April Wrap Up 2019

Oh what a month.

I was in a bad reading slump. No idea why. I did finished two out of the three books from my April TBR but the third one was just tough. I think I just wasn’t in the mood for that particular story and because I’m so bad at DNFing or even just pausing books, it took me a while to get on with my April TBR.


Where’d You Go, Bernadette (by Maria Semple)

My Goodreads rating: 2.25 out of 5

I was really excited to read this book but it left me a bit disappointed. The pacing was one of the biggest issues for me. However, I don’t hate it. This just might be the wrong medium for this story.

My full review: here

Brief Answers to the Big Questions (by Stephen Hawking)

My Goodreads rating: 5 out of 5

I thoroughly enjoyed this. Maybe even more than I thought I would. I love learning new things and broadening my horizon, which I definitely did with this book, but I did not count on Hawking’s dry wit and sense of humour to shine through like they did. I would recommend this book to anyone, and I am sure you will take away much more from it than you expect. Even if you aren’t scientist.

I don’t think I will be writing a full review as I view this short paragraph as enough. I highly recommend this book. (If you’d like to read a longer review anyway, I wholeheartedly agree with this one here.)


I don’t know when I will continue The 7½ Deaths of Evelyn Hardcastle (by Stuart Turton), maybe this month, maybe next. I am still writing a May TBR, but I’m giving myself some freedom with that book.

What books did you read this month? Have you read any of these?

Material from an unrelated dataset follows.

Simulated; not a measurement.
{"formula": "C9H12O4", "space_group": "P-1", "property": "electric field gradients and quadrupole couplings", "method": {"name": "r²SCAN+rVV10", "program": "dft", "known_error": "In our tests on 74 crystals, 83 quadrupole couplings of various elements lay typically 10% from the measured ones, and within 25% four times in five, though small ones can be far off."}, "notes": ["The gradients are for atoms at rest. Vzz is the tensor's principal value of largest size. A coupling is the size of eQVzz/h, for the isotope's tabulated quadrupole moment Q (Stone, IAEA, INDC(NDS)-0833, 2021). A site's number counts its element's sites in the structure's order.", "Our tests had no ²H. Where water or a CH₃, NH₃ or NH₄ group turns, a measured coupling is an average, and can be far smaller.", "The remaining notes are on the crystal's structure and ground state.", "In a crystal of molecules, the gap in r²SCAN+rVV10 was typically 35 to 45% narrower than by G₀W₀ in our tests."], "caution": "Some of these results are doubtful; see the notes after them.", "structure": {"cell": {"a": 6.421, "b": 6.846, "c": 10.689, "alpha": 75.34, "beta": 85.48, "gamma": 71.15}, "sites": [["C", "2i", 0.0326, 0.4143, 0.2242], ["C", "2i", 0.0526, 0.4164, 0.7018], ["C", "2i", 0.0661, 0.7631, 0.7373], ["C", "2i", 0.1783, 0.4263, 0.1291], ["C", "2i", 0.3057, 0.3265, 0.7066], ["C", "2i", 0.3166, 0.671, 0.7492], ["C", "2i", 0.3883, 0.1845, 0.6122], ["C", "2i", 0.3899, 0.1858, 0.8398], ["C", "2i", 0.4076, 0.5088, 0.6678], ["H", "2i", -0.0193, 0.2882, 0.7364], ["H", "2i", 0.0004, 0.878, 0.7965], ["H", "2i", 0.0072, 0.4873, 0.5999], ["H", "2i", 0.0245, 0.8479, 0.6361], ["H", "2i", 0.2422, 0.5596, 0.1011], ["H", "2i", 0.2374, 0.3017, 0.0773], ["H", "2i", 0.3462, 0.9605, 0.9753], ["H", "2i", 0.3631, 0.5967, 0.8505], ["H", "2i", 0.3933, 0.7961, 0.7182], ["H", "2i", 0.365, 0.5875, 0.5662], ["H", "2i", 0.3541, 0.0201, 0.4349], ["H", "2i", 0.4135, 0.5565, 0.3242], ["O", "2i", 0.2704, 0.1765, 0.53], ["O", "2i", 0.2776, 0.0556, 0.8901], ["O", "2i", 0.4017, 0.9239, 0.3731], ["O", "2i", 0.4495, 0.808, 0.1082]], "relaxed_in": "r²SCAN+rVV10", "starting_structure": "a measured one from the Crystallography Open Database"}, "values": {"sites": {"C1": {"Vzz_1e21_V_per_m2": 2.82, "asymmetry": 0.66}, "C2": {"Vzz_1e21_V_per_m2": 1.31, "asymmetry": 0.59}, "C3": {"Vzz_1e21_V_per_m2": -0.6, "asymmetry": 0.24}, "C4": {"Vzz_1e21_V_per_m2": 2.33, "asymmetry": 0.43}, "C5": {"Vzz_1e21_V_per_m2": -1.07, "asymmetry": 0.56}, "C6": {"Vzz_1e21_V_per_m2": -0.67, "asymmetry": 0.89}, "C7": {"Vzz_1e21_V_per_m2": 3.94, "asymmetry": 0.76}, "C8": {"Vzz_1e21_V_per_m2": 3.92, "asymmetry": 0.75}, "C9": {"Vzz_1e21_V_per_m2": 1.36, "asymmetry": 0.47}, "H1": {"Vzz_1e21_V_per_m2": 2.74, "asymmetry": 0.04, "isotope": "2H", "quadrupole_coupling_size_MHz": 0.189, "highest_NQR_line_MHz": 0.144}, "H2": {"Vzz_1e21_V_per_m2": 2.76, "asymmetry": 0.02, "isotope": "2H", "quadrupole_coupling_size_MHz": 0.191, "highest_NQR_line_MHz": 0.144}, "H3": {"Vzz_1e21_V_per_m2": 2.71, "asymmetry": 0.03, "isotope": "2H", "quadrupole_coupling_size_MHz": 0.187, "highest_NQR_line_MHz": 0.141}, "H4": {"Vzz_1e21_V_per_m2": 2.69, "asymmetry": 0.01, "isotope": "2H", "quadrupole_coupling_size_MHz": 0.186, "highest_NQR_line_MHz": 0.14}, "H5": {"Vzz_1e21_V_per_m2": 2.88, "asymmetry": 0.06, "isotope": "2H", "quadrupole_coupling_size_MHz": 0.199, "highest_NQR_line_MHz": 0.153}, "H6": {"Vzz_1e21_V_per_m2": 2.97, "asymmetry": 0.06, "isotope": "2H", "quadrupole_coupling_size_MHz": 0.206, "highest_NQR_line_MHz": 0.157}, "H7": {"Vzz_1e21_V_per_m2": 2.29, "asymmetry": 0.15, "isotope": "2H", "quadrupole_coupling_size_MHz": 0.158, "highest_NQR_line_MHz": 0.125}, "H8": {"Vzz_1e21_V_per_m2": 2.74, "asymmetry": 0.01, "isotope": "2H", "quadrupole_coupling_size_MHz": 0.189, "highest_NQR_line_MHz": 0.142}, "H9": {"Vzz_1e21_V_per_m2": 2.85, "asymmetry": 0.02, "isotope": "2H", "quadrupole_coupling_size_MHz": 0.197, "highest_NQR_line_MHz": 0.149}, "H10": {"Vzz_1e21_V_per_m2": 2.69, "asymmetry": 0.03, "isotope": "2H", "quadrupole_coupling_size_MHz": 0.186, "highest_NQR_line_MHz": 0.141}, "H11": {"Vzz_1e21_V_per_m2": 2.36, "asymmetry": 0.15, "isotope": "2H", "quadrupole_coupling_size_MHz": 0.163, "highest_NQR_line_MHz": 0.129}, "H12": {"Vzz_1e21_V_per_m2": 2.75, "asymmetry": 0.03, "isotope": "2H", "quadrupole_coupling_size_MHz": 0.19, "highest_NQR_line_MHz": 0.144}, "O1": {"Vzz_1e21_V_per_m2": -13.3, "asymmetry": 0.27, "Vzz_axis": "at 86° to its shortest bond (to C)", "isotope": "17O", "quadrupole_coupling_size_MHz": 8.21, "highest_NQR_line_MHz": 2.43}, "O2": {"Vzz_1e21_V_per_m2": 12.3, "asymmetry": 0.09, "Vzz_axis": "at 46° to the line to its nearest atom, an H", "isotope": "17O", "quadrupole_coupling_size_MHz": 7.6, "highest_NQR_line_MHz": 2.27}, "O3": {"Vzz_1e21_V_per_m2": 12.5, "asymmetry": 0.14, "Vzz_axis": "at 45° to the line to its nearest atom, an H", "isotope": "17O", "quadrupole_coupling_size_MHz": 7.72, "highest_NQR_line_MHz": 2.31}, "O4": {"Vzz_1e21_V_per_m2": -13.3, "asymmetry": 0.3, "Vzz_axis": "at 86° to its shortest bond (to C)", "isotope": "17O", "quadrupole_coupling_size_MHz": 8.24, "highest_NQR_line_MHz": 2.43}}}, "ground_state": {"method": "r²SCAN+rVV10", "program": "dft", "energy_above_hull_meV_per_atom": 150, "magnetic_order": "none"}, "notes_on_the_results": {"notes": ["By Löwdin's projections, O1's p orbital along the axis of Vzz holds 1.80 electrons, and the two across it 1.49 each on average; O3's p orbital along the axis of Vzz holds 1.36 electrons, and the two across it 1.73 each on average; O4's p orbital along the axis of Vzz holds 1.80 electrons, and the two across it 1.49 each on average. These counts move charge from anions to cations, so they compare only between sites with like neighbours, and to about 0.03 electron. In our tests such counts followed large changes of a gradient, but not always those of about 10%.", "Where the asymmetry is near 1, Vzz's sign and axis say little.", "The remaining notes are on the crystal's structure and ground state.", "Its volume ends 9% smaller than in the measured structure from which it began. The calculation leaves out thermal and zero-point expansion."]}, "run_times": {"this_property": ["r²SCAN+rVV10 single point with electric field gradients (50 atoms, 90 k-points): 18 s on 16 vCPUs (AMD EPYC).", "r²SCAN+rVV10 single point (50 atoms, 90 k-points): 25 s on 16 vCPUs (AMD EPYC).", "Together these used 11 vCPU-minutes."]}}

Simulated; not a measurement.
{"formula": "NiPt2Zn3", "space_group": "P-3m1", "property": "orbital make-up of the electronic states", "method": {"name": "r²SCAN, with Löwdin's projections of the states", "program": "our DFT code", "known_error": "In our tests on 61 crystals, our DFT code and VASP agreed within 0.05 eV on a centre and 1 point on a share nine times in ten, but another choice of orbitals often changes a share by 10 to 60% of itself, and typically moves a centre by 0.1 eV, or by 0.3 for an early metal's d and 0.7 for a metal's p."}, "notes": ["Our DFT code projects the states on free atoms' orbitals, made orthogonal by Löwdin's method, and our own script averages over energy, so counts and shares are approximate.", "A shell's centre is the mean energy of the middle 80% of its filled states, over all its element's atoms, and its marks are the means around their 10% and 90% points. Its count includes its share of the bonds, so a formally empty shell has one too.", "In our tests against measurement (in arXiv:1505.05245 and arXiv:2007.11150), r²SCAN put the d states of Zn and Cd 1.6 to 3.2 eV too high.", "Energies are from the Fermi level, and states are counted down to −12 eV, or −17 for Zn 3d. A shell may have gaps between its marks, so its centre is a mean and needn't be a level. Weight in a distant band can pull a mark far out, and the centre too.", "Densities of states are of both spins, and are converged to about 5%, except beside narrow peaks and in dips. Those at the Fermi level are averaged over about 0.1 eV, so beside a steep edge they take in its tail.", "These states are calculated without spin–orbit coupling, which would split Pt 5d."], "caution": "Some of these results are doubtful; see the notes after them.", "values": {"filled_shells": {"Ni 3d": {"electrons_per_atom": 9.0, "centre_eV": -1.72, "lower_mark_eV": -3.4, "upper_mark_eV": -1.0}, "Pt 5d": {"electrons_per_atom": 9.3, "centre_eV": -3.75, "lower_mark_eV": -6.6, "upper_mark_eV": -1.9}, "Zn 3d": {"electrons_per_atom": 10.0, "centre_eV": -7.56, "lower_mark_eV": -8.0, "upper_mark_eV": -6.4}}, "states_at_the_fermi_level_per_eV_per_atom": 0.38, "mean_states_per_eV_per_atom_in_ranges_from_the_fermi_level": {"−1.5 to 0 eV": 0.6, "−0.3 to 0 eV": 0.3, "0 to 0.3 eV": 0.43, "0 to 1.5 eV": 0.33}, "shares_at_the_fermi_level_percent": {"Ni 3d": 32, "Pt 5d": 24, "Zn 3d": 1, "the rest": 43}, "states_at_the_fermi_level_per_eV_per_atom_of_its_element": {"Ni 3d": 0.73, "Pt 5d": 0.27, "Zn 3d": 0.008}}, "structure": {"cell": {"a": 4.231, "c": 10.383}, "sites": [["Ni", "2d", "1/3", "2/3", 0.1655], ["Pt", "1a", 0, 0, 0], ["Pt", "1b", 0, 0, 0.5], ["Pt", "2d", "1/3", "2/3", 0.6712], ["Zn", "2c", 0, 0, 0.2444], ["Zn", "2d", "1/3", "2/3", 0.4111], ["Zn", "2d", "1/3", "2/3", 0.9184]], "relaxed_in": "r²SCAN", "starting_structure": "a calculated one from the Alexandria database"}, "ground_state": {"method": "r²SCAN", "program": "our DFT code", "energy_above_hull_meV_per_atom": 42, "magnetic_order": "antiferromagnetic", "kind_of_order_is_decided_in_this_method": false}, "notes_on_the_results": {"notes": ["Within 1.5 eV of the Fermi level the density of states, per eV and atom and averaged over about 0.1 eV, is highest (1.87) at the lower end of that range. Within 1.5 eV of the Fermi level it is lowest (0.25) at the upper end of that range.", "The rest of the states lies in shells that aren't named, such as most elements' outer s, or in no orbital, as between the atoms. At the Fermi level it is so large that the named shells are a poor description. Most metals' empty p shells aren't projected on, so their neighbours' counts and shares take in part of that weight.", "The remaining notes are on the crystal's structure and ground state.", "Another structure of this formula, one from Alexandria in space group P4/mmm, lies 20 meV per atom below the crystal.", "The magnetic order is undecided, since the lowest states are too close to rank with confidence. DFT often gives a metal weak moments that the real one lacks, so this one's may not be real."]}, "run_times": {"this_property": ["Our DFT code, r²SCAN single point with density of states (24 atoms, 300 k-points, 1,296-point k-mesh for the density of states, spin-polarised): 1.8 min on 16 vCPUs (Intel Xeon)."]}}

7 thoughts on “April Wrap Up 2019

  1. I was slightly overwhelmed with Hawking’s A Brief History of Time (though I enjoyed it very much) because I’m not a scientist/haven’t studied much science at all.
    Would you still recommend this one, in that case, or do you think it may be a bit hard for me to enjoy it?

    Liked by 1 person

    1. Unfortunately I haven’t read A Brief History of Time yet, but in this one he uses metaphors from time to time which help understand too complicated concepts.
      Of course, sometimes it is just science but you learn so much, even besides the science. Four of the answers he gives to the ten questions he’s asked in this book are not solely rooted in his science, he speculates. And you find yourself agreeing or disagreeing. It’s like a progressive discussion.
      (The difficulty/degree of how complicated it is depends on the “chapter/question” you’re reading, in my opinion. I found ‘Will we survive on Earth?’ or ‘How do we shape the future?’ easier to read than ‘What is inside a black hole?’ or ‘Can we predict the future?’)
      I’m not a scientist either but I thoroughly enjoyed this. If you don’t mind being challenged a bit, I would recommend it. I don’t think this was written for scientists only.